I have a friend who has 3 kids and her brother has 3, and 3 of those 6 kids were in the same grade as my kids. Both families lived very frugally. The grandparents were very wealthy. The grandparents paid the tuition and costs of schooling, from Pre-3 through college. This was a cost the parents (my friends) didn’t have to worry about so they could devote more to their mortgages, more to incidentals for their kids (sports lessons, camps, school trips). All 6 went to the same grade school (and the grandparents donated a ton to that school too, like a computer lab, a scholarship, bought big at the fund raising auction), the twins in our grade picked a very expensive high school while the cousin picked one that was about half the price. Didn’t matter, grandparents paid. Same with college - didn’t matter where they went or how much it cost, grandparents paid. Each grandchild got the education he/she wanted, and could go anywhere and didn’t have to worry about the cost.

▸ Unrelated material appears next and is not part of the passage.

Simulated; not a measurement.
{"formula": "LaAgIn3", "space_group": "C2/m", "property": "optical response and colour of a metal", "method": {"name": "r²SCAN", "program": "dft", "known_error": "In our tests on 21 metals, its reflectance near 633 nm missed the measured one by 4 percentage points in the median, but by 19 to 28 in copper, TiN and AuAl₂, and in an earlier test by 38 in VN."}, "notes": ["The spectrum is that of independent particles, without local fields or spin–orbit coupling. The free electrons' damping isn't calculated, but taken as 0.1 eV. The transitions between bands are smeared by 0.1 eV, and their lifetimes, which would smooth peaks and dips, are left out.", "A reflectance is a flat surface's at normal incidence, and the colour is that of its mirror reflection in daylight. They and ε are means over polarisations. The film is free-standing and has that mean ε, and the sunlight is AM1.5G. The sphere is far smaller than the wavelength, and a value for a range is a mean over photon energy.", "r²SCAN puts the filled d bands of Ag too high, so any transitions from them begin too low, in a true metal by some tenths of an eV. r²SCAN misplaces the f levels of La, so the transitions from or to them are unreliable.", "The lowest plasmon is taken as the first energy at which ε₁ rises through zero with an ε₂ under 2, or under 5 if that zero is sharp. The strongest peak of energy loss can lie far higher. Over 8 eV ε₁ often grazes zero, so the plasmon can be many eV wide, and another zero could have counted. Its energy hasn't been tested against measurement."], "structure": {"cell": {"a": 14.843, "b": 4.877, "c": 7.319, "beta": 104.26}, "sites": [["La", "4i", 0.1284, 0, 0.4614], ["Ag", "4i", 0.4816, 0, 0.3025], ["In", "4i", 0.0807, 0, 0.9111], ["In", "4i", 0.2851, 0, 0.204], ["In", "4i", 0.3442, 0, 0.8264]], "relaxed_in": "r²SCAN", "starting_structure": "a calculated one from the Alexandria database"}, "values": {"unscreened_plasma_energy_of_free_electrons_eV": 3.75, "least_unscreened_plasma_energy_over_polarisations_eV": 3.1, "polarisation_of_plasmon_and_onset": "in the direction in which the crystal conducts best", "lowest_plasmon_eV": 11.18, "interband_onset_eV": null, "reflectance_percent": {"450 nm": 65, "550 nm": 66, "633 nm": 66, "650 nm": 66}, "permittivity_at_633_nm": {"ε1": -9.9, "ε2": 28}, "interband_ε2": {"0.5 eV": 72, "0.75 eV": 59, "1 eV": 53, "1.25 eV": 42, "1.5 eV": 34, "2 eV": 27, "3 eV": 12, "5 eV": 5.0}, "plasmonic_quality_−ε1/ε2_at_633_nm": 0.35, "colour_CIELAB": {"L*": 85, "a*": 0, "b*": 1, "C*": 1}, "sunlight_absorbed_by_an_opaque_piece_percent": 33, "daylight_through_a_10_nm_film_percent": 17, "width_of_hyperbolic_range_eV": 0.0, "absorption_of_a_small_sphere_in_water_um2_per_um3": {"400 to 700 nm": 13, "700 to 1350 nm": 3.6}, "mean_interband_ε2_from_800_to_2500_nm": 50}, "ground_state": {"method": "r²SCAN", "program": "dft", "energy_above_hull_meV_per_atom": 85, "magnetic_order": "none"}, "notes_on_the_results": {"notes": ["The free electrons' plasma energy is 3.75 eV (4.1 at 15° from a, 4.0 along b and 3.1 at 29° from c). The plasmon is given for light polarised in the direction in which the crystal conducts best. That polarisation's ε₁ first rises through zero at 0.76 eV, but with an ε₂ of 54 that is too damped to count as a plasmon. The lowest zero that is sharp, or has little loss, is the plasmon at 11.18 eV.", "For light polarised in the direction in which the crystal conducts best, the ε₂ of the transitions between bands is already over 1 at 0.3 eV, the lowest energy that is looked at, so no onset is given. A clear window, in which it stays under 1 just above the plasmon, is looked for only where the plasmon lies under 5 eV.", "At 633 nm, by axis, ε is −15 + 34i perpendicular to the bc plane, −14 + 23i along b and −0.59 + 28i along c. Depending on the polarisation, the reflectance runs from 59 to 70%, a contrast of 11 points.", "The absorption of a small sphere of it in water has no strong, clear peak between 0.5 and 5 eV, but rises to 102 μm² per μm³ by 5 eV. The sphere's plasmon needs ε₁ near −3.5 and a small ε₂.", "From 0.51 eV to 1.92 eV, ε₁ is negative for one polarisation and positive for another. But to count as hyperbolic it has to be larger in size than ε₂ in both, and no such range is 0.05 eV wide. Within that stretch it comes nearest at 0.93 eV, where ε is −25 + 76i along b and 17 + 51i at 44° from a."]}, "run_times": {"this_property": ["r²SCAN single point with independent-particle optics (10 atoms, 240 k-points, 120-point k-mesh for the optics, 165 bands, k·p interpolation between the k-points): 94 s on 16 vCPUs (Intel Xeon)."]}}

A very nice gift to the parents not to have to worry about it for the 20 years they were establishing careers, buying houses, hauling kids to soccer and skating and basketball.

Another friend received large gifts from parents and inlaws so while they lived on their salaries, they always knew there was a cushion if they needed it (and they did, several times). They also always knew there would be a large inheritance. That changed how much they had to save in 401k accounts, vacation decisions, even college decisions. Parents paid for some of the events most of us had to save for - bar/bat mitzvahs, weddings, big family vacations, a down payment on a car needed after an accident. The inheritances are coming in now, so the college expenses can be paid.

So for all of us who won’t be able to give a big gift for a down payment, it’s possible to still be a big help in getting the children established. I’ll be very happy to help with the educational expenses for the grandchild. Please, I just want grandchildren!!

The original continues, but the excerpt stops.